News and notes from around town:
• For those who say the federal stimulus didn’t do anything to stimulate the economy, try telling that to members of the local real estate community. Yesterday, I reported on building totals for the first half of 2011. Today, I have numbers on home sales through June of this year. In real estate lingo, they need a bit of TLC, or perhaps we can call them a fixer-upper.
Home sales in June were down nearly 33 percent compared to June 2010, according to numbers from the Lawrence Board of Realtors. Realtors sold 149 properties in June, down from 222 during June 2010. That continues a trend we’ve seen for several months now. For the entire year, sales are off about 25 percent. Realtors have sold 551 homes, down from 742 a year ago. The category that is particularly taking a beating are sales of newly constructed homes. They are off almost 60 percent. A total of 34 newly constructed homes have been sold in the first half of 2011. That number is an important one to keep an eye on because it will lead the way to a rebound in the local construction industry, which traditionally has been an important part of the city’s economy. At this rate, no one is polishing up their hammer to build new homes.
But leaders do note that the picture looks better if you compare the numbers to 2009. Last year, federal tax credits for homebuyers were in place, and that spurred a surge of buying. In other words, we were stimulated, but that condition did not last.
If you compare 2011 first-half totals to 2009 first-half totals, the number of sales are down by about 5 percent. That, of course, sounds better than a 25 percent drop. The problem is that 2009 sales were considered terrible by historic standards for Lawrence. And now we’re below those numbers.
One thing that hasn’t gone down, though, are prices. Despite all indicators saying prices should be dropping, the average selling price is up about 2.4 percent from a year ago. The average selling price now stands at $182,058. (For you math geeks, the median is $161,000.)
Now, comparing average prices from one year to the next is not an exact science because different types of houses sell each year. Maybe starter homes aren’t selling anymore. Maybe larger homes make up a bigger percentage of the market. I don’t know, but I’m going to start asking around because at first glance the numbers are confounding.

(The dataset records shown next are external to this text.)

DFT results

The (010) surface of Si4C3Ge (space group Pmn21) (11.5 Å film) was studied in DFT-LDA, where its work function Φ equals 4.57 eV.

Within DFT (r2SCAN), a (100) slab of TiFe₂Co₅ (space group I4/mmm, no. 139) (film thickness 3.9 Å) (remark: doubtful) is found to have a work function Φ of 4.60 eV.

Within BLYP, a (112̄0) slab of CaMgAu₂ (space group R3̄m, no. 166) (film thickness 9.3 Å) is found to have a work function Φ of 2.86 eV.

Within DFT (r2SCAN), a (001) slab of LaPdSn₂ (space group Cmcm, no. 63) (film thickness 4.6 Å) is found to have a work function Φ of 4.26 eV.

Within v2-sregTM, a (101̄0) slab of MgSc₂N (space group P6₃/mmc, no. 194) (film thickness 13.9 Å) is found to have a work function Φ of 3.30 eV.

Within DFT (PBEsol), the (001) surface of SrZnGa2 (space group Cmcm) (10.1 Å film) is found to have a work function Φ of 4.00 eV.

Within r2SCAN+SOC, the (10-10) surface of Ta2Mo (space group P-3m1) (11.9 Å film) is found to have a work function Φ of 4.04 eV.

Within r2SCAN+SOC, a (110) slab of Pt₈Pd (space group I4/mmm, no. 139) (film thickness 5.9 Å) is found to have a work function Φ of 5.63 eV.

A (110)-oriented slab of IrRh₄ (thickness ≈ 8 Å, indexed as {210} in the underlying cubic cell, Pt substituted for the outermost Rh) was studied in hybrid DFT (HSE06), where its work function Φ equals 5.17 eV.

The (110) surface of SrCa5Zn4 (space group P4/mmm) (5.2 Å film) was studied in DFT (PBEsol), where its work function Φ equals 2.91 eV.

A (100)-oriented slab of VPd₂ (ca. 12 Å thick, outermost palladium exchanged for copper) was studied in DFT (PBEsol), where its work function Φ equals 4.56 eV.

A (100)-oriented slab of TaRu₂Ge (roughly 8 angstroms thick, using the ordered phase's crystallographic axes) was studied in DFT-LDA, where its work function Φ equals 4.78 eV.

A two-dimensional (2D) nanosheet of HfNbSn₂S₈ (space group Pm, no. 6) (layer count 1) was studied in r2SCAN+SOC, where its work function Φ equals 5.76 eV.

Within DFT (PBEsol), a (100) slab of SrPd₂Au₄ (space group I4/mmm, no. 139) (film thickness 3.5 Å) is found to have a work function Φ of 5.51 eV.

Within r2SCAN+rVV10, a (110) slab of Pd₄AgO₈ (space group C2/m, no. 12) (film thickness 5.2 Å) is found to have a work function Φ of 6.27 eV.

A (110) slab of TiNbMnRu (space group P4mm, no. 99) (film thickness 6.4 Å) was studied in PBEsol+SOC, where its work function Φ equals 4.49 eV.

A (101̄1) slab of Ta₂Nb₅Co₆ (space group R3̄m, no. 166) (film thickness 12.6 Å) was studied in DFT (PBEsol), where its work function Φ equals 4.32 eV.

Within hybrid DFT (HSE06), the (100) surface of NbAs2 (space group C2/m) (16.3 Å film) is found to have a work function Φ of 4.94 eV.

Within DFT (r2SCAN), a (112̄0) slab of YSc₂S₃ (space group P3̄m1, no. 164) (film thickness 3.7 Å) is found to have a work function Φ of 2.80 eV.

A (010)-oriented slab of Y₃Si (ca. 14 Å thick, outermost yttrium exchanged for lanthanum) was studied in BEEF-vdW, where its work function Φ equals 2.79 eV.

Within hybrid DFT (HSE06), a (001) slab of NiV₂S₄ (space group C2/m, no. 12) (film thickness 10.4 Å) is found to have a work function Φ of 5.30 eV.

A (101̄0) slab of Co₃Ni (space group P6₃/mmc, no. 194) (film thickness 8.5 Å) was studied in HISS (remark: doubtful: the cells may be in different spin or electronic states, so their differences needn't come from the stated change), where its work function Φ equals 4.45 eV.

Within r2SCAN+SOC, a (110) slab of AgIn₈ (space group I4/mmm, no. 139) (film thickness 13.9 Å) is found to have a work function Φ of 4.19 eV.

A (100) slab of Ge₅Si₃C₂ (space group Imm2, no. 44) (film thickness 7.2 Å) was studied in hybrid DFT (HSE06) (remark: doubtful), where its work function Φ equals 4.62 eV.

A (100) slab of LaIr₂GaGe (space group P4/nmm, no. 129) (film thickness 10.5 Å) was studied in rev-vdW-DF2, where its work function Φ equals 3.99 eV.

A (110) slab of Ti₂NiAu (space group P4mm, no. 99) (film thickness 11.1 Å) was studied in DFT (PBEsol), where its work function Φ equals 4.48 eV.

A (110)-oriented slab of CaLa (thickness ≈ 10 Å, indexed as {100} in the underlying cubic cell, Ba substituted for the outermost Ca) was studied in BEEF-vdW, where its work function Φ equals 2.73 eV.

A (100) slab of YTe₂ (space group P4/nmm, no. 129) (film thickness 6.6 Å) was studied in optPBE-vdW, where its work function Φ equals 5.02 eV.

A (001) slab of Ba₃Pd₂Zn₄ (space group C2/m, no. 12) (film thickness 8.8 Å) was studied in hybrid DFT (HSE06), where its work function Φ equals 2.58 eV.

A (001) slab of Hf₂Mo₂C₃ (space group C2/m, no. 12) (film thickness 5.2 Å) was studied in DFT (PBEsol), where its work function Φ equals 4.17 eV.

Within DFT (r2SCAN), a (111)-oriented slab of Hf₃Si (ca. 7 Å thick, outermost hafnium exchanged for niobium) is found to have a work function Φ of 4.53 eV.

A (001) slab of CaInF₆ (space group Fm3̄m, no. 225) (film thickness 12.9 Å) was studied in hybrid DFT (HSE06), where its work function Φ equals 11.00 eV.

Formula & Space group & System & Functional & Remark & Result & observed \\
\hline
ZrTi3Ge3Si5 & P2 & In substituting for Ge (next to 2 Ge, 3 Si, 3 Ti and 2 Zr), 1 in 9 & PBEsol & - & substitution energy E$_{sub}$ 1.51 eV & - \\
GaAl2P2Sb & I-4m2 & - & r2SCAN & - & volume per atom 23.2 Å^3/atom & - \\
Y4As3Te & Pmmm & neutral Te vacancy, 32-atom cell, from the pure elements & r2SCAN & - & ΔE$_{f}$ 3.74 eV & - \\
Hf3TaS4Se4 & Cm & neutral Se vacancy (site 1 of 4), 24-atom cell, from the pure elements & HSE06+D3(BJ) & doubtful: it includes the strain energy of another functional's geometry & ΔE$_{f}$ 4.30 eV & - \\
RuPt$_{4}$Cu$_{2}$Al & P4/mmm & neutral antisite Al on the Ru sublattice (AlRu), calculated in a cell of 32 atoms & r2SCAN & - & DOS within ~0.4 eV of E$_{F}$ 0.756 states/eV per atom & - \\
In$_{2}$Si$_{2}$O$_{7}$ & Fd$\bar{3}$m & Cd replacing In (CdIn), substitution level 1/8 & DD-RSH-CAM & - & calculated HOMO-LUMO gap 0.000 eV; total spin moment m$_{s}$ of the cell 1 μ_B; highest spin moment of any atom 0.157 μ_B & - \\
LiScNiSi & F$\bar{4}$3m & neutral Ni vacancy (VNi), calculated in a cell of 32 atoms & r2SCAN & - & mean outward relaxation of the nearest neighbours around the defect -0.049 Å; maximum host-atom displacement Δr$_{max}$ 0.149 Å & - \\
InSiS$_{3}$ & - & neutral In vacancy (VIn) in a sheet, pure-element reservoirs, 30-atom supercell & PBEsol+D3 & - & ΔE$_{f}$ 1.92 eV & - \\
Ta3V2C5 & - & (100) film, about 9 Å thick ({211} on the underlying cubic axes), with Nb for the outermost Ta & v2-sregTM & - & E$_{vac}$ − E$_{F}$ 4.06 eV & - \\
Y$_{6}$SnP$_{2}$S$_{3}$ & P$\bar{1}$ & neutral antisite S on the P sublattice (SP), pure-element reservoirs, 36-atom supercell & SevenNet-0 (machine-learned potential) & - & ΔE$_{f}$ -0.66 eV & - \\
MoCo2Pt & - & (100) film, about 7 Å thick, with Ir for the outermost Co & PBEsol+DMFT & - & largest long-lived d-shell local moment in the paramagnetic state 0.593 μ_B; maximum instantaneous local moment of a d shell 1.807 μ_B; quasiparticle mass enhancement 1.433 & - \\
rhombohedral ordered In$_{0.2}$Ga$_{0.2}$Al$_{0.6}$Sb & R3m & - & HISS & - & calculated E$_{g}$^dir 1.085 eV; orientationally averaged effective hole mass (harmonic average) 0.191 m_0 & - \\
(1 0 0)-oriented Cs$_{2}$HgClBr$_{3}$ surface & Immm & 8.2 Å slab & PBEsol & - & electron affinity 3.87 eV & - \\
Sr2NiGe & R3m & Zn substituting for Ge, 1 in 7 & BLYP & doubtful: it includes the strain energy of another functional's geometry & substitution energy E$_{sub}$ 0.75 eV & - \\
Y2Sc2AlN5 & C2/m & (100) surface, 14.1 Å film & PBEsol & - & E$_{surf}$ 2.93 J m-2 & - \\
AuCoF$_{6}$ & - & free-standing 2D crystal & vdW-DF-cx & - & electron affinity 7.49 eV & - \\
RhPd$_{3}$Au$_{5}$ & Imm2 & - & PBEsol & - & volume per atom 15.7 Å^3/atom & - \\
V$_{12}$Al$_{3}$Ge & Pmmm & - & HSE06 & - & DOS within ~0.4 eV of E$_{F}$ 0.929 states/eV per atom & - \\
Rb2SeCl6 & Fm-3m & W substituting for Se, 1 in 4 & r2SCAN & - & total spin moment m$_{s}$ of the cell 2 μ_B; highest spin moment of any atom 1.385 μ_B & - \\
MgPSe3 & - & Te substituting for Se in a sheet, 1 in 24 & PBEsol & - & ionization energy 5.82 eV & - \\
Ni2Si3 & P63/mmc & Pt substituting for Ni, 1 in 12 & r2SCAN & - & DOS within ~0.4 eV of E$_{F}$ 0.262 states/eV per atom & - \\
HfZr5MnZn5 & Imm2 & - & SevenNet-0 (machine-learned potential) & - & volume per atom 18.3 Å^3/atom & - \\
Sr$_{2}$Cu$_{3}$InGe$_{4}$ & P$\bar{4}$m2 & Ga replacing In (GaIn), substitution level 1/4 & LDA & doubtful: it includes the strain energy of another functional's geometry & substitution energy E$_{sub}$ -0.28 eV & - \\
LaVO$_{4}$ & I4$_{1}$/a & Cl replacing O (Cl$_{O}$), with 12.5% chlorine & PBEsol+DMFT & - & largest long-lived d-shell local moment in the paramagnetic state 0.991 μ_B; maximum instantaneous local moment of a d shell 1.596 μ_B & - \\
(11$\bar{2}$0)-oriented Ni$_{3}$Au$_{2}$CuSn$_{6}$ surface & P$\bar{3}$1m & 10.6 Å slab & r2SCAN & - & mean nearest-neighbour distance 2.574 Å; slab thickness between the outermost nuclei 9.336 Å; minimum distance between any two atoms 2.520 Å & - \\
BaTiO$_{3}$ & Pm & neutral O vacancy (VO) (next to 2 Ti), calculated in a cell of 30 atoms & PBEsol & doubtful: the moment doesn't fit the electron count, so bands are partly filled on this k-mesh & calculated widest band gap in the vicinity of the Fermi level 1.921 eV; calculated HOMO-LUMO gap 0.000 eV & undoped BaTiO3 (tetragonal, P4mm): band gap 3.3 eV \\
PbSnTe$_{2}$ & Amm2 & free-standing 2D crystal, 1-layer & rSCAN & doubtful & electron affinity 3.10 eV & - \\
1T-PdS$_{2}$ & P$\bar{3}$m1 & - & r2SCAN & - & DOS within ~0.4 eV of E$_{F}$ 0.300 states/eV per atom & - \\
ZnPSeS$_{2}$ & - & neutral antisite Se on the P sublattice (SeP) in a sheet, calculated in a cell of 30 atoms & HSE06 & doubtful: the cell, or its vacuum, may be too small for this result & E$_{vac}$ − E$_{F}$ 5.38 eV & - \\
TaNb4 & I4/m & - & HSE03 & - & volume per atom 17.9 Å^3/atom & - \\
Zr$_{5}$Te$_{4}$ & I4/m & Bi replacing Zr (BiZr) (12-fold site), substitution level 1/15 & PBEsol & - & DOS within ~0.4 eV of E$_{F}$ 0.566 states/eV per atom & - \\
LaNi$_{4}$Si & Cmmm & neutral Si vacancy (VSi), calculated in a cell of 36 atoms & r2SCAN & - & DOS within ~0.4 eV of E$_{F}$ 0.583 states/eV per atom & - \\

For example, the average days on market for a house is now at 100. That’s up from 81 last year. That should put downward pressure on home prices. Plus, it looks like there are a ton more houses on the market. In June 2011, there were 1,030 homes on the market. That’s up from 891 in June 2010. But perhaps here is a clue to our price mystery. In June, the average listing price of those 1,030 homes was about $225,000. I’ll go all Magnum, P.I. on this, and let you know what I find. Dear, iron the Hawaiian floral print.
• I don’t want this to turn into a Dunkin’ Donut situation where I keep reporting something is going to happen and then it doesn’t. (Although, Dunkin is happening. Concrete and framing work is underway at Dunkin’s new site at the northwest corner of Sixth and Michigan streets.) Back in February, I told you that North Lawrence was set to get a Subway sandwich shop. Plans called for a Subway to be located in the center with Presto convenience store at 1030 N. Third Street. Then, nothing happened. But now workers are telling customers of the store that construction on a Subway shop is expected to begin on Monday.
• We reported several weeks ago that the city’s Kaw Water Treatment Plant was having problems, and actually had to be shut down temporarily because it was unable to adequately draw water from the Kansas River. Well, the plant is still having problems. In fact, it seems like it is crankier than my wife on a Monday morning. The plant has been shut down at least one other time since then, and now some key pieces of treatment equipment have broken.
City crews are now working to do at least $200,000 worth of emergency repairs to keep the plant operational. One problem is that one of the plant’s two water intakes on the Kansas River is completely inoperable. The city’s 2012 budget plans to repair that at a cost of more than $7 million. But the more pressing problem is that the one remaining water intake isn’t working very well currently. Staff believes it is getting clogged with sand due to low water conditions in the Kaw. When it becomes clogged, the plant basically shuts down until crews can get it unclogged. Lawrence has a second water treatment plant — the Clinton Water Treatment Plant off Wakarusa Drive. It can produce a lot of water, and can serve the entire city under normal circumstances. But in case you hadn’t noticed, we’re in the dog days of summer currently. Some folks who don’t know when to give up are still watering their lawns. If the Kaw plant has to shut down while people are still pouring the water on grass, that could put the Clinton plant to the test. Maybe we all ought to hope for rain, or come to the conclusion that brown is a beautiful color for grass after all.